Road maintenance funding is inadequate to meet the demands of rising traffic levels, according to the Road Surface Treatments Association (RSTA).
New Department for Transport figures show that between July to September 2014 traffic levels increased by 2.2% compared to the same quarter in 2013. In total some 77.9 billion vehicle miles were travelled on Britain’s roads with urban minor roads experiencing the highest increase – up by 3.5%.
Despite the growth in traffic levels, the money available to highway authorities to ensure that roads are well maintained and able to cope with such an increase continues to decrease.
Continued under-investment in the road network has left a £12 billion backlog of road repairs. The struggle for local highway authorities to fund long-term road maintenance rather than quick fix, patch-and-mend was demonstrated by the All Party Parliamentary Group (APPG) on highway maintenance. In its report, ‘Managing a valuable asset: improving local road condition’, the group highlighted the deteriorating state of the UK regional and local road network and calculated that outside London, road maintenance is under-funded by an average of £6.2 million per local authority every year.
“Highway budgets are already severely stretched with current funding levels being inadequate to bring the road network up to an adequate standard”, said Howard Robinson, chief executive of the Road Surface Treatments Association. “Decades of under-funding have forced local authorities to adopt short-term, expensive patch-and-mend rather than implement planned programmes of cost-effective long-term maintenance.

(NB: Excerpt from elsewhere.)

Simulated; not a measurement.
{"formula": "Ti2BiSb", "space_group": "Pbcm", "property": "Mössbauer parameters", "of": {"nucleus": "121Sb"}, "method": {"name": "r²SCAN", "program": "dft", "known_error": "In our tests its isomer shifts missed 16 measured ones by 0.5 mm/s on average, and its quadrupole couplings missed 83 measured ones of various elements, three of them Sb's, by 10% in the median."}, "notes": ["The parameters are for atoms at rest. Velocities are for the γ ray of 37.13 keV. The coupling is eQVzz, for the ground level's tabulated quadrupole moment Q of −543 mb (Stone, IAEA, INDC(NDS)-0833, 2021).", "The hyperfine field rests on the calculated magnetic order, leaves out its orbital and dipolar parts, and isn't given as a value. At Sb in Pd₂MnSb it was 15% too large (Phys. Rev. C 13, OSTI 7362589).", "The isomer shift is against InSb, from the density at the nucleus by a straight line that is fitted to the measured shifts of 16 sites. In our tests that line put InSb itself at +0.47 mm/s, and not at zero. How well it ranks similar crystals hasn't been tested.", "Spin–orbit coupling is left out, which can move the gradients at and beside Bi and Sb. In our tests it moved some heavy elements' by next to nothing, and Bi's in Bi₂Se₃ by over half.", "The gradients are those of the magnetic state, whose order, uneven filling of the orbitals or slight distortion can give a site a gradient or an asymmetry that the structure's symmetry forbids.", "Where the asymmetry is near 1, the signs and Vzz's axis say little.", "The remaining notes are on the crystal's structure and ground state.", "r²SCAN can give a metal moments that are too large, or that the real one lacks, and can choose the wrong order."], "structure": {"cell": {"a": 8.21, "b": 7.142, "c": 6.267}, "sites": [["Ti", "4c", 0.1117, 0.25, 0], ["Ti", "4c", 0.64, 0.25, 0], ["Bi", "4d", 0.3766, 0.0888, 0.25], ["Sb", "4d", 0.1247, 0.576, 0.25]], "relaxed_in": "r²SCAN", "starting_structure": "a calculated one from the Alexandria database"}, "values": {"sites": {"Sb": {"isomer_shift_mm_per_s": 1.43, "quadrupole_coupling_mm_per_s": 0.85, "Vzz_1e21_V_per_m2": 1.95, "asymmetry": 0.98, "contact_hyperfine_field_T": null}}}, "ground_state": {"method": "r²SCAN", "program": "dft", "energy_above_hull_meV_per_atom": 18, "magnetic_order": "antiferromagnetic"}, "notes_on_the_results": {"notes": ["At Sb the asymmetry is so near 1 that the quadrupole coupling and Vzz have no sign.", "At Sb the calculation gives a contact hyperfine field of zero.", "By Löwdin's projections, Sb's valence shell holds 1.60 s and 3.89 p electrons, of which the p orbital along the axis of Vzz holds 1.30 electrons, and the two across it 1.29 each on average. These counts move charge from anions to cations, so they compare only between sites with like neighbours, and to about 0.03 electron. In our tests an imbalance of under 0.2 electron followed the gradient poorly. In a few test crystals an s electron was worth about −19 mm/s of shift, and a p electron +1."]}, "run_times": {"this_property": ["r²SCAN single point with electric field gradients, 2 runs (32 atoms, spin-polarised): 1.9 min (80 k-points) and 1.9 min (128 k-points) on 16 vCPUs.", "r²SCAN single point (32 atoms, 120 k-points, spin-polarised): 3.5 min on 16 vCPUs (Intel Xeon).", "Together these used 2.0 vCPU-hours."]}}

“The increase in traffic levels will place further pressure on the road network. The Department for Transport puts the increase down to an improving national economy. The government must recognise that a well-maintained road network is essential for a successful economy. Unfortunately, the current reality of our deteriorating road network is potholes, vehicular damage, and traffic congestion that costs the UK economy £5 billion a year.”